By Chet Yarbrough
By Marcus Aurelius
Narrated by Duncan Steen
MARCUS AURELIEUS (121 AD-180 AD, EMPEROR OF ROME FROM 161-180)
Marcus Aurelius has been called the last of the five good emperors of Rome. Edward Gibbon, the historian, went so far as to suggest that this is one of the best times in history for people to live. (Maybe, but Gibbon might be a little biased based on being male and white.)
PLATO, ATHENIAN PHILOSOPHER ( 428/427 or 424/423 – 348/347 BC)
Marcus Aurelius embodies the concept of the Philosopher King. Philosopher Kings are first described by Plato as the only totalitarian leader capable of ruling society. They would rule capably because of their wisdom and knowledge of the Good. “Meditations” suggests that Aurelius was the real deal.

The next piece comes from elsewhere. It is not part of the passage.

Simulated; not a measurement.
{"property": "energy of a planar fault", "host": "CdS", "host_structure": "zinc-blende", "fault": "extrinsic stacking fault on (1 1 1)", "series": ["The extrinsic stacking fault on (1 1 1) in zinc-blende crystals", "Planar faults in zinc-blende CdS"], "definition": "The energy is the excess over the perfect crystal, for each unit of the fault's area. A negative energy means that the faulted crystal lies below the perfect one.", "method": "r²SCAN, with plane waves and PAW, in a periodic cell of 32 atoms with no vacuum, and one fault in its 54 Å. The stacking defines the structure, so none was searched for. The atoms and the cell relaxed along the normal, keeping the threefold symmetry. The plane waves faded out smoothly about a cutoff of 390 eV, with Gaussian smearing of 0.01 eV, and energies are taken to zero width. It was relaxed on 7×7×1 k-points, and its energy is on 11×11×1. The DFT code's search for lower electronic states ran on each final structure, and included magnetic ones. HSE06, PBEsol and LDA repeated it as single points on r²SCAN's structures, at 300, 300 and 300 eV. The structures were scaled by 0.991 for PBEsol and 0.980 for LDA, which brings the pure host to that functional's own volume. HSE06 took the coarser mesh, and its energies add r²SCAN's change from that to the finer one. TASK gave band edges alone. There is no spin–orbit coupling, and no vibration or temperature. Neighbours are listed out to 3.10 Å, or to 1.22 times the nearest one's distance if that is more.", "known_errors": "Against measured intrinsic, I2 and single Shockley faults in 20 semiconductors, the median error was 10% (6 mJ/m²) in r²SCAN, 11% in HSE06, 18% in PBEsol and 29% in LDA. r²SCAN missed by a factor of 1.7 to 4.6 in ZnO, where it was low, and in GaN, InN, BeO, ZnS and ZnSe, where it was high. Other stackings' energies weren't checked. Cells half as long again moved 14 faults' energies by 1.2 mJ/m² (0.5%) on average, and at most by 9 (2.5%).", "fault_energy_mJ_per_m2": {"r2SCAN": -11.6, "HSE06": -11.4, "PBEsol": -7.0, "LDA": -4.6}, "agreement": "The methods agree on the sign. They span 7, or 81% of their mean size.", "band_edges": {"about": "These are one-electron levels of the repeated cell, with no exciton. Each shift is from the perfect crystal's edge, aligned by the atoms' potentials midway between faults, and a narrowing over the gap means that the bands overlap. r²SCAN looked for the edges at the crystal's valleys and along lines of the plane's zone, and the other functionals took its best k-points, which are in the cell's first two reciprocal vectors. A share is a level's within 6 Å of a fault's middle, where 25% of the atoms lie. A level that the fault binds weakly or repels depends on the faults' spacing, and on the field that their steps of potential leave between them. A shift away from the gap comes from the repetition, and a lone fault has none. Against 12 measured falls of an exciton's energy at stacking faults, HSE06's narrowing had a median error of 23% (0.03 eV). It was within 15% for six of seven faults in 4H-SiC and 78% too large for the (4,1) fault, and 31 to 52% too small in GaN, ZnO and GaAs. Other boundaries' levels weren't checked. Cells half as long again moved five narrowings by 0.02 eV (14%) on average, and more than doubled 3C-SiC's, which is polar.", "HSE06": {"perfect_gap_eV": 2.108, "narrowing_eV": -0.001, "last_filled_level": {"shift_eV": 0.007, "share_near_a_fault": 0.26, "k_in_the_plane": [0.0, 0.0]}, "first_empty_level": {"shift_eV": 0.008, "share_near_a_fault": 0.21, "k_in_the_plane": [0.0, 0.0]}}, "r2SCAN": {"perfect_gap_eV": 1.55, "narrowing_eV": -0.002, "last_filled_level": {"shift_eV": 0.007, "share_near_a_fault": 0.26, "k_in_the_plane": [0.0, 0.0]}, "first_empty_level": {"shift_eV": 0.009, "share_near_a_fault": 0.21, "k_in_the_plane": [0.0, 0.0]}}, "TASK": {"perfect_gap_eV": 2.653, "narrowing_eV": 0.0, "last_filled_level": {"shift_eV": 0.01, "share_near_a_fault": 0.25, "k_in_the_plane": [0.0, 0.0]}, "first_empty_level": {"shift_eV": 0.01, "share_near_a_fault": 0.19, "k_in_the_plane": [0.0, 0.0]}}, "agreement_on_the_narrowing": "Every method is within 0.01 of zero."}, "rise_in_an_electron's_potential_energy_across_the_fault_towards_the_cation_face_eV": {"r2SCAN": 0.075, "HSE06": 0.078, "PBEsol": 0.066, "LDA": 0.059}, "at_the_fault_r2SCAN": {"energy_for_each_cell_of_the_plane_meV": -10.8, "area_of_that_cell_ang2": 14.96, "on_the_coarser_mesh_mJ_per_m2": -11.7, "expansion_along_the_normal_ang": -0.009, "before_relaxing_mJ_per_m2": -11.5, "layers_by_cubic_or_hexagonal_stacking": "ccccccchchcccccc", "nearest_inequivalent_atoms": [{"element": "Cd", "height_ang": -4.66, "stacking": "hexagonal", "neighbours_ang": "4 S at 2.545", "bader_charge_e": 0.94}, {"element": "S", "height_ang": -2.12, "stacking": "hexagonal", "neighbours_ang": "4 Cd at 2.544", "bader_charge_e": -0.94}, {"element": "Cd", "height_ang": -1.28, "stacking": "cubic", "neighbours_ang": "4 S at 2.544", "bader_charge_e": 0.94}, {"element": "S", "height_ang": 1.27, "stacking": "cubic", "neighbours_ang": "4 Cd at 2.545", "bader_charge_e": -0.94}, {"element": "Cd", "height_ang": 2.12, "stacking": "hexagonal", "neighbours_ang": "4 S at 2.545", "bader_charge_e": 0.94}, {"element": "S", "height_ang": 4.66, "stacking": "hexagonal", "neighbours_ang": "4 Cd at 2.544", "bader_charge_e": -0.94}]}, "perfect_crystal_r2SCAN": {"space_group": "F-43m (216)", "unstrained_cell_to_which_the_indices_refer": {"a_ang": 5.878, "b_ang": 5.878, "c_ang": 5.878, "alpha": 90.0, "beta": 90.0, "gamma": 90.0}, "bulk_modulus_at_fixed_shape_and_sites_GPa": 61, "unstrained_gap_eV": 1.55, "atoms": [{"element": "S", "neighbours_ang": "4 Cd at 2.545", "bader_charge_e": -0.94}, {"element": "Cd", "neighbours_ang": "4 S at 2.545", "bader_charge_e": 0.94}]}, "structure_r2SCAN": {"space_group": "P3m1 (156)", "cell_ang": [[4.156, 0.0, 0.0], [2.078, 3.599, 0.0], [0.0, 0.0, 54.286]], "atoms_ang": ["Cd 0.000 0.000 0.004", "S 0.000 0.000 2.549", "Cd 4.156 2.400 3.397", "S 4.156 2.400 5.942", "Cd 2.078 1.200 6.790", "S 2.078 1.200 9.336", "Cd 0.000 0.000 10.183", "S 0.000 0.000 12.729", "Cd 4.156 2.400 13.577", "S 4.156 2.400 16.122", "Cd 2.078 1.200 16.970", "S 2.078 1.200 19.515", "Cd 0.000 0.000 20.363", "S 0.000 0.000 22.908", "Cd 4.156 2.400 23.758", "S 4.156 2.400 26.302", "Cd 0.000 0.000 27.146", "S 0.000 0.000 29.692", "Cd 2.078 1.200 30.541", "S 2.078 1.200 33.086", "Cd 0.000 0.000 33.930", "S 0.000 0.000 36.475", "Cd 4.156 2.400 37.323", "S 4.156 2.400 39.869", "Cd 2.078 1.200 40.716", "S 2.078 1.200 43.262", "Cd 0.000 0.000 44.110", "S 0.000 0.000 46.655", "Cd 4.156 2.400 47.503", "S 4.156 2.400 50.048", "Cd 2.078 1.200 50.896", "S 2.078 1.200 53.442"]}, "run_times": ["r²SCAN relaxation of the perfect crystal, in the DFT code (2 atoms): 7 s on 8 vCPUs (AMD EPYC).", "r²SCAN relaxation of a fault, with single points of it and of the perfect crystal, in the DFT code (32 atoms): 159 s on 16 vCPUs (AMD EPYC).", "HSE06 single points on r²SCAN's structures, in the DFT code (32 atoms): 639 s on 16 vCPUs (Intel Xeon).", "PBEsol search for the perfect crystal's volume, in the DFT code (2 atoms): 15 s on 8 vCPUs (Intel Xeon).", "PBEsol single points on r²SCAN's structures, in the DFT code (32 atoms): 40 s on 16 vCPUs (AMD EPYC).", "LDA search for the perfect crystal's volume, in the DFT code (2 atoms): 14 s on 8 vCPUs (Intel Xeon).", "LDA single points on r²SCAN's structures, in the DFT code (32 atoms): 50 s on 16 vCPUs (AMD EPYC).", "TASK single points on r²SCAN's structures, in the DFT code (32 atoms): 183 s on 16 vCPUs (AMD EPYC)."]}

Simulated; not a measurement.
{"formula": "Pt4Cu3Ge", "space_group": "I4/mmm", "property": "optical response and colour of a metal", "method": {"name": "r²SCAN", "program": "dft", "known_error": "In our tests on 21 metals, its reflectance near 633 nm missed the measured one by 4 percentage points in the median, but by 19 to 28 in copper, TiN and AuAl₂, and in an earlier test by 38 in VN."}, "notes": ["The spectrum is that of independent particles, without local fields or spin–orbit coupling. The free electrons' damping isn't calculated, but taken as 0.1 eV. The transitions between bands are smeared by 0.1 eV, and their lifetimes, which would smooth peaks and dips, are left out.", "A reflectance is a flat surface's at normal incidence, and the colour is that of its mirror reflection in daylight. They and ε are means over polarisations. The film is free-standing and has that mean ε, and the sunlight is AM1.5G. The sphere is far smaller than the wavelength, and a value for a range is a mean over photon energy.", "r²SCAN puts the filled d bands of Cu too high, so any transitions from them begin too low, in a true metal by some tenths of an eV.", "The lowest plasmon is taken as the first energy at which ε₁ rises through zero with an ε₂ under 2, or under 5 if that zero is sharp."], "values": {"unscreened_plasma_energy_of_free_electrons_eV": 6.41, "least_unscreened_plasma_energy_over_polarisations_eV": 5.86, "polarisation_of_plasmon_and_onset": "along c", "lowest_plasmon_eV": null, "interband_onset_eV": null, "reflectance_percent": {"450 nm": 56, "550 nm": 56, "633 nm": 58, "650 nm": 58}, "permittivity_at_633_nm": {"ε1": -1.8, "ε2": 22}, "interband_ε2": {"0.5 eV": 23, "0.75 eV": 20, "1 eV": 22, "1.25 eV": 21, "1.5 eV": 19, "2 eV": 21, "3 eV": 13, "5 eV": 6.4}, "plasmonic_quality_−ε1/ε2_at_633_nm": 0.08, "colour_CIELAB": {"L*": 80, "a*": 2, "b*": 1, "C*": 3}, "sunlight_absorbed_by_an_opaque_piece_percent": 37, "daylight_through_a_10_nm_film_percent": 23, "width_of_hyperbolic_range_eV": 0.0, "absorption_of_a_small_sphere_in_water_um2_per_um3": {"400 to 700 nm": 16, "700 to 1350 nm": 5.4}, "mean_interband_ε2_from_800_to_2500_nm": 21}, "structure": {"cell": {"a": 3.998, "c": 13.744}, "sites": [["Pt", "8g", 0, 0.5, 0.1233], ["Cu", "2a", 0, 0, 0], ["Cu", "4e", 0, 0, 0.2489], ["Ge", "2b", 0, 0, 0.5]], "relaxed_in": "r²SCAN", "starting_structure": "a calculated one from the Alexandria database"}, "ground_state": {"method": "r²SCAN", "program": "dft", "energy_above_hull_meV_per_atom": 6, "magnetic_order": "none"}, "notes_on_the_results": {"notes": ["The free electrons' plasma energy is 6.41 eV (5.9 across c and 7.4 along c). The plasmon is given for light polarised along c, where the crystal conducts best. That polarisation's ε₁ first rises through zero at 4.99 eV, but with an ε₂ of 5.7 that is too damped to count as a plasmon. That polarisation has no plasmon up to 24 eV.", "For light polarised along c, the ε₂ of the transitions between bands is already over 1 at 0.3 eV, the lowest energy that is looked at, so no onset is given.", "At 633 nm, by axis, ε is 0.94 + 25i across c and −7.3 + 15i along c. Depending on the polarisation, it reflects 57% across c and 61% along c, a contrast of 4 points.", "The absorption of a small sphere of it in water has no strong, clear peak between 0.5 and 5 eV, but rises to 66 μm² per μm³ by 5 eV. The sphere's plasmon needs ε₁ near −3.5 and a small ε₂.", "From 1.45 eV to 1.98 eV, ε₁ is negative for one polarisation and positive for another, and that is the widest of several such stretches. But to count as hyperbolic it has to be larger in size than ε₂ in both, and no such range is 0.05 eV wide. Within that stretch it comes nearest at 1.60 eV, where ε is 2.4 + 23i across c and −13 + 16i along c."]}, "run_times": {"this_property": ["r²SCAN single point with independent-particle optics (8 atoms, 512 k-points, 55 empty bands): 26 min on 4 vCPUs (AMD EPYC)."]}}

In the modern world, Aurelius provides a bible for the leisure-class. However, one is not sure what the leisure class is in this era of doing rather than being.
Aurelius recognizes the ephemeral nature of life’s pleasures and chooses to write about and use Plato’s ideal forms to guide his rule.
The ideal forms are Plato’s essences of life, measures of the Good that in most people’s minds are only shadows in a cave.
Aurelius benefited from wealth and leisure by being in the lap of luxury while denying its seductive pleasures, His private education allowed him to study and understand the source of Plato’s shadows in the cave.
In the post industrial world the likelihood of a 21st century Philosopher King is inconceivable but “Meditations” does offer a wonderful guide to today’s leisure class. With time, education, and inclination, a human being can adopt Aurelius’ rules to live a life of joy and contentment.
A life of joy and contentment runs contrary human nature’s proclivities, the pursuit of money, power, and prestige, but the leisure class may have enough of each to stop climbing life’s ladder to despair.
Aurelius lives in the post Christian era (121-180 AD) and writes with some confusion about belief in gods or God but seems to believe in pre-ordination and humankind’s necessary acceptance of a lot in life.
Aurelius forsakes despair and honors acceptance of doing the best one can do in a short human life. Aurelius does not seek money, power, or prestige but accepts responsibility and lets actions define his life. He believes every person has a social responsibility and that to remove oneself from social interaction is a betrayal of living a good life.
There are many “pearls of wisdom” in Marcus Aurelius’s “Meditations”. If a listener is at a position in his or her life that allows meditation, this is a good place to start.